Municipal sweep targets illegal property modifications in Kuwait
KUWAIT: Kuwaiti municipal authorities are stepping up inspections of residential and investment properties, targeting violations that officials say threaten public safety and distort the city's urban landscape.
Among the most common violations found are converting basements — originally designed for parking or building services — into makeshift storage areas, said Ibrahim Ayad Al-Azmi from the municipality's Engineering Audit and Follow-up Department.
'These spaces are meant to serve residents, either as parking or service facilities, but we're finding them packed with furniture, chemicals, paints, and even food products stored without refrigeration,' he told KTV news channel. 'All of this violates safety regulations.' Al-Azmi warned that such storage practices heighten fire risks, especially when flammable materials are involved. Even food storage poses hazards, he said, due to lack of cooling and fire safety systems.
A KTV news report last week showed a basement designated for car parking in an investment property used for storing construction materials, including wood panels and ceramic doors.
'Wood in particular poses serious risks in case of fire, making it difficult for firefighters and municipal authorities to protect residents,' Suleiman Al-Otaibi, an engineer from the same department at the Mubarak Al-Kabeer Municipality, told a KTV reporter at the scene.
'The misuse of the basement also affects the building's residents, forcing them to park their cars in the street or the sidewalk, causing congestion.' Al-Azmi said the parking situation puts extra pressure on traffic authorities, who must issue citations for illegal parking, 'and compromises safety for everyone.'
The municipality is working closely with the General Fire Force to address the problem. 'About 80 percent of owners respond to warnings and remove violations immediately to avoid penalties,' Al-Azmi said. The remaining 20 percent either apply for corrective permits or are ordered to remove the modifications entirely.
The basement issue is part of a wider set of violations the municipality regularly encounters in both private housing and investment properties.

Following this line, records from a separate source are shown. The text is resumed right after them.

A fitted model's guesses for materials that may not exist

ML-r²SCAN+rVV10 predicts that CaCl2F8 (I422) has an energy of cohesion of 2.72 eV per atom.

54.7SiO₂-33.5MgO-11.7Y₂O₃ glass (mol%)
functional: ML-r2SCAN
remark: a learned potential made the glass
ΔE_f: -3.13 eV/atom

amorphous As19Ge26Se17S38
functional: ML-r2SCAN+D3
remark: a learned potential made the glass
ΔE_f: -0.15 eV/atom

amorphous Si92Sc8 oxynitride with 37% N
functional: ML-r2SCAN
remark: a learned potential made the glass
ΔE_f: -2.18 eV/atom

amorphous Al37Si37Sr20Ti6 oxide
functional: ML-r2SCAN
remark: a learned potential made the glass
ΔE_f: -3.13 eV/atom

glassy Ge0.67Ta0.29Ti0.04O1.84N0.2
functional: ML-r2SCAN
remark: a learned potential made the glass
ΔE_f: -2.23 eV/atom

amorphous Sb11Se89
functional: ML-r2SCAN+D3
remark: a learned potential made the glass
ΔE_f: 0.05 eV/atom

amorphous Sb77Ta23 oxide
functional: ML-r2SCAN
remark: a learned potential made the glass
ΔE_f: -1.99 eV/atom

amorphous S oxynitride with 33% N
functional: ML-r2SCAN
remark: a learned potential made the glass
ΔE_f: -1.44 eV/atom

Ga₁₄Sb₁₅Te₄₂Se₂₉ glass
functional: ML-r2SCAN+D3
remark: a learned potential made the glass
ΔE_f: -0.18 eV/atom

amorphous Sb28Ga22Ge50
functional: ML-r2SCAN+D3
remark: a learned potential made the glass
ΔE_f: -0.14 eV/atom

38.3Al₂O₃-49.6GeO₂-12Y₂O₃ glass (mol%)
functional: ML-r2SCAN
remark: a learned potential made the glass
ΔE_f: -2.87 eV/atom

Sb₂₁Si₁₀Se₅₆S₁₃ glass
functional: ML-r2SCAN+D3
remark: a learned potential made the glass
ΔE_f: -0.23 eV/atom

amorphous Al78Ta19Si3 oxide
functional: ML-r2SCAN
remark: a learned potential made the glass
ΔE_f: -3.07 eV/atom

amorphous Sb17Te24Se59
functional: ML-r2SCAN+D3
remark: a learned potential made the glass
ΔE_f: -0.02 eV/atom

Mg₀.₅₇Si₀.₄₃O₀.₇₆N₀.₄₄₆ glass
functional: ML-r2SCAN
remark: a learned potential made the glass
ΔE_f: -2.20 eV/atom

Y₀.₇Ta₀.₃O₁.₅₉₂N₀.₁₃₈ glass
functional: ML-r2SCAN
remark: a learned potential made the glass
ΔE_f: -3.23 eV/atom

Output of a DFT surrogate for materials that may not exist (not calculations):

Calculations on Mn₉CrFe₂I₂₁ (space group P2₁2₁2, no. 18) with ML-r2SCAN+U+rVV10 yield a ΔEf of -0.72 eV atom⁻¹.
With ML-r2SCAN meta-GGA, we obtain for the (01-12) surface of AuIrS2 (space group R-3m) (from the bulk band edges) a valence band maximum below the vacuum level of 5.71 eV.
Calculations on interstitial H in MgZn7Se8 (space group F-43m) (in the growth that favours it most) with ML-r2SCAN with HSE06 band edges (remark: further charges may be stable) yield a formation energy (EF = Eg/2) of 1.97 eV.
With ML-r2SCAN meta-GGA, we obtain for Pt₆PbSn (space group P1̄, no. 2) a bare plasma frequency ωpl of 3.01 eV.
Calculations on a Vac_S⁰ center in SnV₄S₈ (space group C2, no. 5) (S-rich regime) with ML-HSE06 hybrid DFT yield a defect formation enthalpy ΔHf of 1.90 eV.
With ML-r2SCAN with HSE06's shift, we obtain for amorphous lanthanum hafnium titanium oxide (La₀.₅₆Hf₀.₂₈Ti₀.₁₆O₁.₇₂) (remark: a learned potential made the glass; this method failed a lab check) an estimated Tauc gap of 4.69 eV.
With ML-r2SCAN+rVV10 with HSE06 band edges, we obtain for the NbN (100)/single-layer InSe junction (remark: this method failed a lab check) a Schottky barrier Φn of 0.27 eV.
With ML-HSE06 hybrid DFT, we obtain for K₄MgGe₃ (space group Pmma, no. 51) an estimated band gap of 0.09 eV.
Calculations on β-Ga₁.₇₅In₀.₂₅O₃/β-Ga₀.₅Al₁.₅O₃ on β-Ga₂O₃(001) with an ML model of a dielectric-dependent hybrid+SOC (remark: this method failed a lab check) yield a VBO (β-In₀.₂₅Ga₁.₇₅O₃ relative to β-Al₁.₅Ga₀.₅O₃) of 0.28 eV.
Calculations on SnGeS₂ (space group R3m, no. 160) with ML-HSE06 hybrid DFT yield an estimated band gap of 0.83 eV.
With ML-r2SCAN and r2SCAN+rVV10, we obtain for Cs₂Zn₃Cd₆S₁₀ (space group Cmc2₁, no. 36) an εs of 9.6.
Calculations on amorphous zirconium titanium yttrium hafnium oxide (Zr₀.₂₉Ti₀.₂₇Y₀.₂₄Hf₀.₂O₁.₈₈) with ML-r2SCAN+rVV10 (remark: a learned potential made the glass) yield a formation energy of -3.66 eV atom⁻¹.
Calculations on InTaO₄ (010) (P2/c) with a RbF (100) (Fm3̄m) overlayer with ML-r2SCAN+rVV10 with HSE06 band edges yield a VBO (RbF relative to InTaO₄) of -1.71 eV.
With ML-HSE06 on a learned potential's paths, we obtain for Mn hopping between interstitial positions in ZnMnS₂ (space group P4̄m2, no. 115) (ion charge: 2, path: the easiest) a migration barrier of 1.00 eV.
With ML-RPBE, we obtain for a (0001)-oriented surface of CoV₂N₃ (space group R3̄m, no. 166) a nitrogen adsorption energy calculated with the RPBE functional of 1.08 eV.
With ML-r2SCAN meta-GGA, we obtain for Ti₂NbSi₆ (space group C222, no. 21) a bare plasma frequency ωpl of 4.21 eV.
Calculations on amorphous Si51Zr20Y17Mg12 oxide with ML-r2SCAN+rVV10 (remark: a learned potential made the glass) yield a modulus of elasticity in tension of 93 GPa.
Calculations on a (0001)-oriented surface of Nb₂Be₃Y (space group P6₃/mmc, no. 194) with ML-RPBE yield a RPBE-calculated adsorption energy E_ads for CH₃ of 0.10 eV.
With ML-r2SCAN meta-GGA, we obtain for a (121)-oriented surface of CsNb₃O₈ (space group P2₁/m, no. 11) (from the bulk band edges) a valence band maximum below the vacuum level of 7.58 eV.
With ML-DD-RSH-CAM, we obtain for N on Se's site in Se (space group P3121) (remark: further charges may be stable) a (+/0) CTL above the VBM of 0.23 eV.
With ML-r2SCAN meta-GGA, we obtain for a stack with a mixed oxide of scandium (50%) and niobium (50%) between amorphous SiO₂ and amorphous HfO₂ (remark: a learned potential made the glass; this method failed a lab check; the HfO2 is largely crystalline) a gate threshold voltage shift of -0.106 V.
Calculations on a-La-Se-Ga (12 at.% Se and 3 at.% Ga, balance La) with ML-r2SCAN+rVV10 (remark: a learned potential made the glass) yield a modulus of elasticity in tension of 31.4 GPa.
Calculations on amorphous aluminum niobium hafnium oxide (Al₀.₄₆Nb₀.₄₄Hf₀.₁O₁.₉₉) with ML-r2SCAN meta-GGA (remark: a learned potential made the glass) yield a static relative permittivity εr of 15.1.
With ML-r2SCAN meta-GGA, we obtain for CuHf₃ (space group Pm3̄m, no. 221) a ΔEf of 0.03 eV atom⁻¹.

4H-SiC(0001) covered by Ru₂Si
functional: ML-r²SCAN with HSE06 band edges
remark: this method failed a lab check
electron injection barrier: 1.35 eV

compound & space group & theory & enthalpy of formation [eV/atom] \\
\hline
Rh$_{4}$Sn$_{3}$S & #6 & ML-r²SCAN & -0.51 \\
NiRu3 & Pm-3m & ML-r²SCAN & 0.19 \\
orthorhombic Lu₇Si₂Ge₅Se₄ [Imma, no. 74], Si–Se antisite pair, charge: 0 by ML-r²SCAN → site-exchange energy for two neighboring atoms 1.65 eV
cubic Sn₄Sb₂N [Fd-3m, no. 227], Sb–Sn antisite pair, charge: 0 by ML-r²SCAN → site-exchange energy for two neighboring atoms 0.28 eV
Rb2Zr6O13 [C2/m], Rb and Zr on each other's sites, charge: 0 by ML-r²SCAN → site-exchange energy for two neighboring atoms 3.62 eV
Hf2Sc6Sn5Rh2 [Pnma], Sc and Sn on each other's sites, charge: 0 by ML-r²SCAN → site-exchange energy for two neighboring atoms 2.36 eV
Ga2B3 [Cmmm], Ga and B on each other's sites, charge: 0 by ML-r²SCAN → site-exchange energy for two neighboring atoms 2.55 eV
SrLaCu2 [R3m], Sr and Cu on each other's sites, charge: 0 by ML-r²SCAN → site-exchange energy for two neighboring atoms 2.19 eV
rhombohedral CuB₂O₄ [R-3, no. 148], B–Cu antisite pair, charge: 0 by ML-r²SCAN → site-exchange energy for two neighboring atoms 4.06 eV
cubic ScSb [Fm-3m, no. 225], Sb–Sc antisite pair, charge: 0 by ML-r2SCAN+rVV10 → site-exchange energy for two neighboring atoms 6.88 eV
orthorhombic AgMg₂Sr [Cmcm, no. 63], Ag–Mg antisite pair, charge: 0 by ML-r²SCAN → site-exchange energy for two neighboring atoms 0.63 eV
BaMgRhGe3 [Pmma], Ge and Mg on each other's sites, charge: 0 by ML-r²SCAN → site-exchange energy for two neighboring atoms 0.94 eV
NbPd9In2 [P4/mmm], In and Nb on each other's sites, charge: 0 by ML-r²SCAN → site-exchange energy for two neighboring atoms 0.12 eV
MgTa3Au4 [P63mc], Au and Mg on each other's sites, charge: 0 by ML-r²SCAN → site-exchange energy for two neighboring atoms 0.59 eV
orthorhombic Ti₂ZnO₄ [Imma, no. 74], Ti–Zn antisite pair, charge: 0 by ML-r²SCAN → site-exchange energy for two neighboring atoms 0.28 eV
RaSn3Te4 [Cmmm], Ra and Sn on each other's sites, charge: 0 by ML-r2SCAN+rVV10 → site-exchange energy for two neighboring atoms -0.05 eV
orthorhombic TeMo₂PdSe₁₁ [Cmcm, no. 63], Se–Mo antisite pair, charge: 0 by ML-r2SCAN+rVV10 → site-exchange energy for two neighboring atoms 2.97 eV
cubic Zn₂P₂O₇ [Fd-3m, no. 227], Zn–P antisite pair, charge: 0 by ML-r²SCAN → site-exchange energy for two neighboring atoms 3.55 eV
Zr5Ga2Ge [I4/mcm], Ge and Zr on each other's sites, charge: 0 by ML-r²SCAN → site-exchange energy for two neighboring atoms 2.59 eV
tetragonal Ni₂CaSb₂ [I4/mmm, no. 139], Ni–Sb antisite pair, charge: 0 by ML-r²SCAN → site-exchange energy for two neighboring atoms 2.57 eV
cubic CuSbTe [P2₁3, no. 198], Cu–Te antisite pair, charge: 0 by ML-r²SCAN → site-exchange energy for two neighboring atoms 2.03 eV
SrCuP2O7 [P21/c], Sr and Cu on each other's sites, charge: 0 by ML-r²SCAN → site-exchange energy for two neighboring atoms 2.66 eV
monoclinic Pt₂Zr₂Hf₃ [C2/m, no. 12], Hf–Zr antisite pair, charge: 0 by ML-r²SCAN → site-exchange energy for two neighboring atoms 0.07 eV
cubic Ti₈OBi₇ [Fm-3m, no. 225], O–Bi antisite pair, charge: 0 by ML-r²SCAN → site-exchange energy for two neighboring atoms 3.05 eV
hexagonal Zn₂AuCa₂P₃ [P6₃/mmc, no. 194], Au–Zn antisite pair, charge: 0 by ML-r²SCAN → site-exchange energy for two neighboring atoms 0.80 eV
cubic Co₃Nb [Pm-3m, no. 221], Nb–Co antisite pair, charge: 0 by ML-r²SCAN → site-exchange energy for two neighboring atoms 2.01 eV
Ba3ReN4H [I4/mcm], Re and Ba on each other's sites, charge: 0 by ML-r²SCAN → site-exchange energy for two neighboring atoms 7.15 eV
hexagonal GaCu₄C₂P [P-6m2, no. 187], Ga–Cu antisite pair, charge: 0 by ML-r²SCAN → site-exchange energy for two neighboring atoms 0.71 eV
orthorhombic MnYSi [Pnma, no. 62], Mn–Si antisite pair, charge: 0 by ML-r²SCAN → site-exchange energy for two neighboring atoms 2.12 eV
rutile TeO₂, O–Te antisite pair, charge: 0 by ML-r2SCAN+U → site-exchange energy for two neighboring atoms 4.96 eV
orthorhombic Ru₄Si₃ [Pnma, no. 62], Ru–Si antisite pair, charge: 0 by ML-r²SCAN → site-exchange energy for two neighboring atoms 1.86 eV
cubic Y₂SrO₄ [Fd-3m, no. 227], Sr–Y antisite pair, charge: 0 by ML-r²SCAN → site-exchange energy for two neighboring atoms 0.98 eV
monoclinic Mg₃BGa [C2/m, no. 12], Ga–B antisite pair, charge: 0 by ML-r²SCAN → site-exchange energy for two neighboring atoms 1.42 eV
orthorhombic MgCaSrAs₂ [Cmc2₁, no. 36], Ca–Sr antisite pair, charge: 0 by ML-r2SCAN+rVV10 → site-exchange energy for two neighboring atoms 0.48 eV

Private residential areas are low-density zones reserved for single-family housing, primarily intended for Kuwaiti citizens, where land is distributed through the country's housing welfare program. In contrast, investment housing areas feature multi-unit buildings — such as apartments, duplex villas, and studios — designed for rental or ownership across all floors. In private housing, the most common infractions include exceeding the permitted building size, adding extra floors and dividing properties into multiple rental units — sometimes renting them for single men — which Al-Azmi said can pose social and security concerns. The issue was glaring in Sabah Al-Salem, where Mubarak Al-Kabeer Municipality officials uncovered a rooftop converted into six apartments for single men. 'Older properties frequently have such rooftop encroachments, with unauthorized partitions made from light materials,' said Saqer Al-Enezi, another municipal official.
In investment housing, basement conversions top the list, along with unlicensed construction of extra apartments in ground-floor parking areas.
Al-Azmi also pointed out a common violation: barricading sections of government-owned desert lots to use for private parking. The practice reflects a shortage of designated spaces for tenants, even though law requires each apartment in investment properties to have at least one parking spot, Al-Azmi reminded.